SHANGLA: All government girls schools in Shangla district have been facing shortage of teachers for three months as most teachers have got themselves transferred near their homes using political connections, thus badly impacting the education of students.
Officials in the education department, female section, said that almost all the schools were facing teachers’ shortage, particularly science subjects. They said that all girls schools were also without their heads.
Haroon Rasheed, the Shang village council chairman, said that the government girls high school in his area was the only lone school in the entire Bisham tehsil, but it had been facing shortage of six teachers for last three months after they got themselves transferred close to their residences.
“We want the government to fill the vacant posts of teachers in the school without delay because it is negatively impacting our children’s education. My three daughters are also enrolled in the school,” he said.
Ihsanullah, a resident of Kormang area, said the only primary girls school in his village had been running with only a single teacher after the other got her transferred around four months ago.
He said the villagers had requested the deputy commissioner and the local education department officials to appoint the teacher to the school, but to no avail.

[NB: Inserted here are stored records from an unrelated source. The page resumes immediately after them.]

Calculated properties

Task: estimate the transition-state theory on rev-vdW-DF2//r2SCAN+rVV10 result for the reaction O-H* + Ru(PhEt)(Et-chd) → O-Ru(Et-chd)(PhEt·H)* (Ru(PhEt)(Et-chd) = (1-ethyl-1,4-cyclohexadiene)(ethylbenzene)ruthenium) on a-SiO2 (4.1 OH/nm²) (1.45 nm² surface unit cell, gas-phase pressure of 10 Pa) (remark: this method missed its lab check on sticking probabilities; a lower path may exist; an approximate top, which may be no true saddle; one patch of a glass that a learned potential made; the adsorbed and transition states count from slightly different forms of the surface; the slab has a lower form; with estimated vibrations).
Answer: log10(k/s⁻¹) from the adsorbed state at 250 °C 1.4

Task: estimate the transition-state theory on rev-vdW-DF2//r2SCAN+rVV10 result for the reaction SiH2I2 → SiH2I* + I* on amorphous Si3N4 with 4.3×10¹⁴ cm⁻² NH2 and 4.3×10¹⁴ cm⁻² NH (1.16 nm² surface unit cell, gas-phase pressure of 10 Pa) (remark: this method missed its lab check on sticking probabilities; its edge-sharing tetrahedra may be unusually reactive; one patch of a glass that a learned potential made; the adsorbed molecule has a nearly broken bond; the slab has a lower form; with estimated vibrations).
Answer: log10(k/s⁻¹) from the adsorbed state at 250 °C 3.1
Simulation summary

| Crystal | Symmetry | System | Theory | Remark | Surface energy per unit area [J/m²] |
|---|---|---|---|---|---|
| RbK2I2 | P4/nmm | (112) surface | r2SCAN+rVV10 | - | 0.16 |
| hexagonal Fe3Si2Y | P6/mmm, no. 191 | (21-32) surface | r²SCAN | - | 2.04 |
| chalcopyrite As2BeSi | - | (100) surface | r²SCAN | - | 1.11 |
| tetragonal ordered Hf0.5Zr0.5O2 | P-4m2, no. 115 | (001) surface | r²SCAN | - | 1.44 |
| tetragonal I4Si | I-42m, no. 121 | (101) surface | r²SCAN | - | 0.03 |
| tetragonal CsFeTe2 | I-4m2, no. 119 | (103) surface | r2SCAN+rVV10 | perhaps lowered by a distortion | 0.52 |
| monoclinic O2Sb | Cc, no. 9 | (100) surface | r²SCAN | may be polar | 0.28 |
| tetragonal Al5Mn2 | P4/mbm, no. 127 | (110) surface | r²SCAN | - | 1.41 |
| NbSbS3 | Pnma | (103) surface | r2SCAN+rVV10 | - | 0.41 |
| orthorhombic CuNiSi2V2 | Pmn21, no. 31 | (012) surface | r²SCAN | - | 2.35 |
| tetragonal O6Rh2Ru | P42/mnm, no. 136 | (210) surface | r²SCAN | - | 1.69 |
| monoclinic BaSb2Te4 | P21/c, no. 14 | (010) surface | r²SCAN | perhaps lowered by a distortion | 0.27 |
| orthorhombic Ca2S4Sn | Pbam, no. 55 | (010) surface | r2SCAN+rVV10 | - | 0.72 |
| cubic BN | - | (331) surface | r²SCAN | may be polar | 4.00 |
| tetragonal CaNi4Si4 | I4/m, no. 87 | (100) surface, no spin | r²SCAN | perhaps lowered by a distortion | 1.28 |
| tetragonal NaPSr | P4/nmm, no. 129 | (211) surface | r2SCAN+rVV10 | - | 0.73 |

compound  symmetry  functional  cell volume per atom [Å³/atom]
Sr2ZnSi2O7  P-421m  DFT (r2SCAN)  13.8
2H delafossite YCuO2  -  BEEF-vdW  15.9
ZrGaSn  I4/mmm  DFT (r2SCAN)  21.3
LiSr3NbO6  R-3c  DFT (r2SCAN)  14.1
Pa2O5  R-3m  DFT (PBE)  13.8
La3SbSe3  Cc  r²SCAN+rVV10  28.1
Gd3CNBr  P3m1  DFT (r2SCAN)  19.5
NiTh2N3  Immm  DFT (r2SCAN)  14.2
NaBH3  C2/c  DFT (r2SCAN)  9.5
ReCoP  Pnma  DFT (r2SCAN)  11.7
Ti2AgN  P63/mmc  DFT (r2SCAN)  13.5
NaAlGeO4  Pc  DFT (r2SCAN)  14.0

Computed values

With r2SCAN meta-GGA, we obtain for cubic CoV6Si (space group Pm-3) a ⟨q_Bader⟩(V) of 0.50 e, a ⟨q_Bader⟩(Co) of -1.52 e and a ⟨q_Bader⟩(Si) of -1.50 e.
With r2SCAN meta-GGA, we obtain for rhombohedral TaPa3Na4N8 (space group R-3m) a ⟨q_Bader⟩(Na) of 0.84 e, a ⟨q_Bader⟩(Pa) of 2.50 e, a ⟨q_Bader⟩(Ta) of 2.55 e and a ⟨q_Bader⟩(N) of -1.68 e.
With r2SCAN+rVV10, we obtain for monoclinic Hg2CaRb2Se4 (space group C2/m) a ⟨q_Bader⟩(Rb) of 0.81 e, a ⟨q_Bader⟩(Ca) of 1.50 e, a ⟨q_Bader⟩(Hg) of 0.30 e and a ⟨q_Bader⟩(Se) of -0.93 e.
Calculations on rhombohedral Al8MoHf3 (space group R3m) with r2SCAN meta-GGA yield a ⟨q_Bader⟩(Hf) of 0.97 e, a ⟨q_Bader⟩(Mo) of -0.52 e and a ⟨q_Bader⟩(Al) of -0.30 e.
{"formula": "Be3ZnSTeSe2", "sg": "Cm", "xc": "r2SCAN+D4", "average volume per atom [Å³/atom]": 19}
{"formula": "M'-type YTaO₄(010) slab", "case": "11.1-Å-thick slab", "xc": "DFT (PBEsol)", "E_vac − E_VBM [eV]": 7.6}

Simulation summary

With r2SCAN meta-GGA, we obtain for orthorhombic TaRe2B [Cmcm, No. 63] a net spin moment of 0.00 μB/atom.

Calculations on Mg4RhAg3 [P4/mmm] with r2SCAN+rVV10 yield a net spin moment of 0.00 μB/atom.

Parven Rehman, district education officer, female, also confirmed the schools were facing shortage of teachers, especially the science and mathematics teachers.
She said that the problem was that that Shangla mostly consisted of hard terrains, due to which teachers avoided being posted in the remote schools. She said that there was no local teacher available in such schools.
Ms Rehman said that all the girls high and secondary schools in the district had been without head teachers – headmistress or principal. She said most of the subject specialists’ posts were vacant in the district.
The education official said that she had sent many requests to the directorate of education to fill the vacant posts, but to no effect.